The Secret Trick To Perfectly Cooked Black-Eyed Peas

Black-eyed peas are a quintessential southern food. While they are enjoyed year-round by plenty of people, the peas are a crucial part of a traditional New Year's Day meal. An old tradition from the Southern United States holds that serving black-eyed peas on New Year's Day brings good luck in the year ahead, says Trip Savvy. According to All Recipes, the dish actually represents money. The black-eyed peas are said to be coins, while the greens or collards, should you include them, are cash. Another interpretation is that as the beans swell, so will your luck.

Whether you hope that eating a healthy helping of the peas will bring you good luck and prosperity in the new year or not, they do make a delicious dish that's surprisingly flavorful, thanks to all of the seasonings that go into it. Fortunately, the dish is not only tasty, but also fairly easy to prepare. But as with many recipes that are beautiful in their simplicity, to make the dish and get it just right, you might want to make sure you have a few tricks to lean on.

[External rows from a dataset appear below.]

{"formula": "AsO8VY2", "sg": "I-4m2", "xc": "r2SCAN", "lattice thermal conductivity along a at 300 K by the Boltzmann equation in r2SCAN [W/(m K)]": 8.47, "lattice thermal conductivity along b at 300 K by the Boltzmann equation in r2SCAN [W/(m K)]": 8.47, "lattice thermal conductivity along c at 300 K by the Boltzmann equation in r2SCAN [W/(m K)]": 11.84, "free path beyond which half of the heat is carried at 300 K by the Boltzmann equation in r2SCAN [nm]": 34.1, "mean lattice thermal conductivity with one isotope of each element at 300 K by the Boltzmann equation in r2SCAN [W/(m K)]": 9.61, "share of the heat-carrying phonons' scattering that is by four-phonon collisions at 300 K by the Boltzmann equation in r2SCAN [%]": 5.8}
{"formula": "monoclinic lutetia", "xc": "r2SCAN", "lattice thermal conductivity along a at 300 K by the Boltzmann equation in r2SCAN [W/(m K)]": 4.55, "lattice thermal conductivity along b at 300 K by the Boltzmann equation in r2SCAN [W/(m K)]": 6.06, "lattice thermal conductivity along c at 300 K by the Boltzmann equation in r2SCAN [W/(m K)]": 4.38, "free path beyond which half of the heat is carried at 300 K by the Boltzmann equation in r2SCAN [nm]": 37.2, "mean lattice thermal conductivity with one isotope of each element at 300 K by the Boltzmann equation in r2SCAN [W/(m K)]": 5.00, "share of the heat-carrying phonons' scattering that is by four-phonon collisions at 300 K by the Boltzmann equation in r2SCAN [%]": 10.9, "experiment": "Lu2O3 (bixbyite): thermal conductivity = 12.2 W/(m K) (undoped); Lu2O3 (cubic, Ia-3): thermal conductivity = 12.5 W/(m K)"}
{"formula": "FLi4O4V", "sg": "Cc", "xc": "r2SCAN", "lattice thermal conductivity along a at 300 K by the Boltzmann equation in r2SCAN [W/(m K)]": 6.61, "lattice thermal conductivity along b at 300 K by the Boltzmann equation in r2SCAN [W/(m K)]": 6.70, "lattice thermal conductivity along c at 300 K by the Boltzmann equation in r2SCAN [W/(m K)]": 5.22, "free path beyond which half of the heat is carried at 300 K by the Boltzmann equation in r2SCAN [nm]": 38.3, "mean lattice thermal conductivity with one isotope of each element at 300 K by the Boltzmann equation in r2SCAN [W/(m K)]": 6.20, "share of the heat-carrying phonons' scattering that is by four-phonon collisions at 300 K by the Boltzmann equation in r2SCAN [%]": 8.0}
{"formula": "As6Pt4Sr", "sg": "C2/c", "xc": "r2SCAN", "lattice thermal conductivity along a at 300 K by the Boltzmann equation in r2SCAN [W/(m K)]": 8.89, "lattice thermal conductivity along b at 300 K by the Boltzmann equation in r2SCAN [W/(m K)]": 10.07, "lattice thermal conductivity along c at 300 K by the Boltzmann equation in r2SCAN [W/(m K)]": 8.58, "free path beyond which half of the heat is carried at 300 K by the Boltzmann equation in r2SCAN [nm]": 91.4, "mean lattice thermal conductivity with one isotope of each element at 300 K by the Boltzmann equation in r2SCAN [W/(m K)]": 9.21, "share of the heat-carrying phonons' scattering that is by four-phonon collisions at 300 K by the Boltzmann equation in r2SCAN [%]": 4.0}
{"formula": "ZnBe3Se4", "sg": "P-43m", "xc": "r2SCAN", "lattice thermal conductivity along a at 300 K by the Boltzmann equation in r2SCAN [W/(m K)]": 28.81, "lattice thermal conductivity along b at 300 K by the Boltzmann equation in r2SCAN [W/(m K)]": 28.81, "lattice thermal conductivity along c at 300 K by the Boltzmann equation in r2SCAN [W/(m K)]": 28.81, "free path beyond which half of the heat is carried at 300 K by the Boltzmann equation in r2SCAN [nm]": 166.9, "mean lattice thermal conductivity with one isotope of each element at 300 K by the Boltzmann equation in r2SCAN [W/(m K)]": 33.06, "share of the heat-carrying phonons' scattering that is by four-phonon collisions at 300 K by the Boltzmann equation in r2SCAN [%]": 6.1}
{"formula": "Mg6SSe5", "sg": "C2/m", "xc": "r2SCAN", "lattice thermal conductivity along a at 300 K by the Boltzmann equation in r2SCAN [W/(m K)]": 5.43, "lattice thermal conductivity along b at 300 K by the Boltzmann equation in r2SCAN [W/(m K)]": 4.98, "lattice thermal conductivity along c at 300 K by the Boltzmann equation in r2SCAN [W/(m K)]": 5.31, "free path beyond which half of the heat is carried at 300 K by the Boltzmann equation in r2SCAN [nm]": 48.1, "mean lattice thermal conductivity with one isotope of each element at 300 K by the Boltzmann equation in r2SCAN [W/(m K)]": 5.20, "share of the heat-carrying phonons' scattering that is by four-phonon collisions at 300 K by the Boltzmann equation in r2SCAN [%]": 10.0}
{"formula": "BeGeP2", "sg": "Pmma", "xc": "r2SCAN", "remark": "without scattering by electrons", "lattice thermal conductivity along a at 300 K by the Boltzmann equation in r2SCAN [W/(m K)]": 61.92, "lattice thermal conductivity along b at 300 K by the Boltzmann equation in r2SCAN [W/(m K)]": 64.50, "lattice thermal conductivity along c at 300 K by the Boltzmann equation in r2SCAN [W/(m K)]": 25.99, "mean lattice thermal conductivity with one isotope of each element at 300 K by the Boltzmann equation in r2SCAN [W/(m K)]": 55.99, "lattice thermal conductivity in its best direction at 300 K by the Boltzmann equation in r2SCAN [W/(m K)]": 64.50}
{"formula": "Pt(SO4)2 (platinum(IV) sulfate)", "sg": "C2/m", "xc": "r2SCAN+rVV10", "lattice thermal conductivity along a at 300 K by the Boltzmann equation in r2SCAN [W/(m K)]": 1.80, "lattice thermal conductivity along b at 300 K by the Boltzmann equation in r2SCAN [W/(m K)]": 0.64, "lattice thermal conductivity along c at 300 K by the Boltzmann equation in r2SCAN [W/(m K)]": 13.27, "free path beyond which half of the heat is carried at 300 K by the Boltzmann equation in r2SCAN [nm]": 18.5, "mean lattice thermal conductivity with one isotope of each element at 300 K by the Boltzmann equation in r2SCAN [W/(m K)]": 5.09, "share of the heat-carrying phonons' scattering that is by four-phonon collisions at 300 K by the Boltzmann equation in r2SCAN [%]": 18.1}
{"formula": "InGaTe2", "sg": "Pm", "xc": "r2SCAN+rVV10", "lattice thermal conductivity along a at 300 K by the Boltzmann equation in r2SCAN [W/(m K)]": 8.66, "lattice thermal conductivity along b at 300 K by the Boltzmann equation in r2SCAN [W/(m K)]": 9.59, "lattice thermal conductivity along c at 300 K by the Boltzmann equation in r2SCAN [W/(m K)]": 1.87, "free path beyond which half of the heat is carried at 300 K by the Boltzmann equation in r2SCAN [nm]": 107.4, "mean lattice thermal conductivity with one isotope of each element at 300 K by the Boltzmann equation in r2SCAN [W/(m K)]": 6.65, "share of the heat-carrying phonons' scattering that is by four-phonon collisions at 300 K by the Boltzmann equation in r2SCAN [%]": 12.6}
{"formula": "Ba3Ru2O10", "sg": "Cm", "xc": "r2SCAN", "remark": "without scattering by spins", "lattice thermal conductivity along a at 300 K by the Boltzmann equation in r2SCAN [W/(m K)]": 0.66, "lattice thermal conductivity along b at 300 K by the Boltzmann equation in r2SCAN [W/(m K)]": 0.58, "lattice thermal conductivity along c at 300 K by the Boltzmann equation in r2SCAN [W/(m K)]": 0.62, "mean lattice thermal conductivity with one isotope of each element at 300 K by the Boltzmann equation in r2SCAN [W/(m K)]": 0.62, "lattice thermal conductivity in its best direction at 300 K by the Boltzmann equation in r2SCAN [W/(m K)]": 0.66}
{"formula": "Al2GeS", "sg": "I-42d", "xc": "r2SCAN", "lattice thermal conductivity along a at 300 K by the Boltzmann equation in r2SCAN [W/(m K)]": 16.35, "lattice thermal conductivity along b at 300 K by the Boltzmann equation in r2SCAN [W/(m K)]": 16.35, "lattice thermal conductivity along c at 300 K by the Boltzmann equation in r2SCAN [W/(m K)]": 17.40, "free path beyond which half of the heat is carried at 300 K by the Boltzmann equation in r2SCAN [nm]": 146.9, "mean lattice thermal conductivity with one isotope of each element at 300 K by the Boltzmann equation in r2SCAN [W/(m K)]": 17.46, "share of the heat-carrying phonons' scattering that is by four-phonon collisions at 300 K by the Boltzmann equation in r2SCAN [%]": 6.9}
{"formula": "epsilon-indium(III) sulfide", "xc": "r2SCAN", "lattice thermal conductivity along a at 300 K by the Boltzmann equation in r2SCAN [W/(m K)]": 3.50, "lattice thermal conductivity along b at 300 K by the Boltzmann equation in r2SCAN [W/(m K)]": 3.50, "lattice thermal conductivity along c at 300 K by the Boltzmann equation in r2SCAN [W/(m K)]": 4.45, "free path beyond which half of the heat is carried at 300 K by the Boltzmann equation in r2SCAN [nm]": 62.8, "mean lattice thermal conductivity with one isotope of each element at 300 K by the Boltzmann equation in r2SCAN [W/(m K)]": 3.82, "share of the heat-carrying phonons' scattering that is by four-phonon collisions at 300 K by the Boltzmann equation in r2SCAN [%]": 7.4}
{"formula": "Ge3SiTe6", "sg": "R-3", "xc": "r2SCAN+rVV10", "lattice thermal conductivity along a at 300 K by the Boltzmann equation in r2SCAN [W/(m K)]": 1.02, "lattice thermal conductivity along b at 300 K by the Boltzmann equation in r2SCAN [W/(m K)]": 1.02, "lattice thermal conductivity along c at 300 K by the Boltzmann equation in r2SCAN [W/(m K)]": 0.54, "free path beyond which half of the heat is carried at 300 K by the Boltzmann equation in r2SCAN [nm]": 68.6, "mean lattice thermal conductivity with one isotope of each element at 300 K by the Boltzmann equation in r2SCAN [W/(m K)]": 0.86, "share of the heat-carrying phonons' scattering that is by four-phonon collisions at 300 K by the Boltzmann equation in r2SCAN [%]": 7.0}
{"formula": "CuAu-type As2GaIn", "xc": "r2SCAN+rVV10", "lattice thermal conductivity along a at 300 K by the Boltzmann equation in r2SCAN [W/(m K)]": 21.80, "lattice thermal conductivity along b at 300 K by the Boltzmann equation in r2SCAN [W/(m K)]": 21.80, "lattice thermal conductivity along c at 300 K by the Boltzmann equation in r2SCAN [W/(m K)]": 19.13, "free path beyond which half of the heat is carried at 300 K by the Boltzmann equation in r2SCAN [nm]": 228.9, "mean lattice thermal conductivity with one isotope of each element at 300 K by the Boltzmann equation in r2SCAN [W/(m K)]": 21.02, "share of the heat-carrying phonons' scattering that is by four-phonon collisions at 300 K by the Boltzmann equation in r2SCAN [%]": 12.0, "experiment": "In0.5Ga0.5As (alloy, F-43m): thermal conductivity = 0.05 W/(cm K) (polycrystal, lattice part, minimum of the alloy series)"}
{"formula": "orthorhombic silicon disulfide", "xc": "r2SCAN+rVV10", "lattice thermal conductivity along a at 300 K by the Boltzmann equation in r2SCAN [W/(m K)]": 1.07, "lattice thermal conductivity along b at 300 K by the Boltzmann equation in r2SCAN [W/(m K)]": 1.21, "lattice thermal conductivity along c at 300 K by the Boltzmann equation in r2SCAN [W/(m K)]": 35.25, "free path beyond which half of the heat is carried at 300 K by the Boltzmann equation in r2SCAN [nm]": 29.3, "mean lattice thermal conductivity with one isotope of each element at 300 K by the Boltzmann equation in r2SCAN [W/(m K)]": 12.73, "share of the heat-carrying phonons' scattering that is by four-phonon collisions at 300 K by the Boltzmann equation in r2SCAN [%]": 20.0}
{"formula": "monoclinic GaTe", "sg": "C2/m", "xc": "r2SCAN+rVV10", "lattice thermal conductivity along a at 300 K by the Boltzmann equation in r2SCAN [W/(m K)]": 2.22, "lattice thermal conductivity along b at 300 K by the Boltzmann equation in r2SCAN [W/(m K)]": 10.20, "lattice thermal conductivity along c at 300 K by the Boltzmann equation in r2SCAN [W/(m K)]": 2.76, "free path beyond which half of the heat is carried at 300 K by the Boltzmann equation in r2SCAN [nm]": 66.0, "mean lattice thermal conductivity with one isotope of each element at 300 K by the Boltzmann equation in r2SCAN [W/(m K)]": 5.49, "share of the heat-carrying phonons' scattering that is by four-phonon collisions at 300 K by the Boltzmann equation in r2SCAN [%]": 8.5, "experiment": "thermal conductivity = 8 W/(m K) (single crystal, 300 K, laser flash)"}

One of the biggest mistakes you can make with black-eyed peas is overcooking them to the point that they are complete mush. Black-eyed peas should be tender, yet still have a slight crunch or snap when you chew them.

Taste test to make sure they don't overcook

That's why it is important to taste test them as they cook, though you can also mash them against the side of the pot with a spoon to see how tender they are. The Add a Pinch website, which calls them a "Southern Classic dish," advises cooking them until they're "fork tender."

You can use canned black-eyed peas, which cook faster since you don't have to soak them. It's also possible to cook dried black-eyed peas without soaking them first if you plan to use something like an Instant Pot, pressure cooker, or slow cooker. Otherwise, dried black-eyed peas that are cooked on the stovetop, which is the traditional method, need to be soaked first. Add a Pinch suggests either soaking them overnight, uncovered, in your stock pot, with enough water to cover the peas, plus about two inches more. If you're in a hurry, bring them to a boil for about two minutes, then remove and drain.

After being soaked, the peas only need to cook for 35 minutes to an hour. As they cook, be sure to test them and keep a close eye on them after 35 minutes have passed. This will allow you to take them up as soon as they are tender enough and before they break down too much. That way you'll end up with perfectly cooked peas.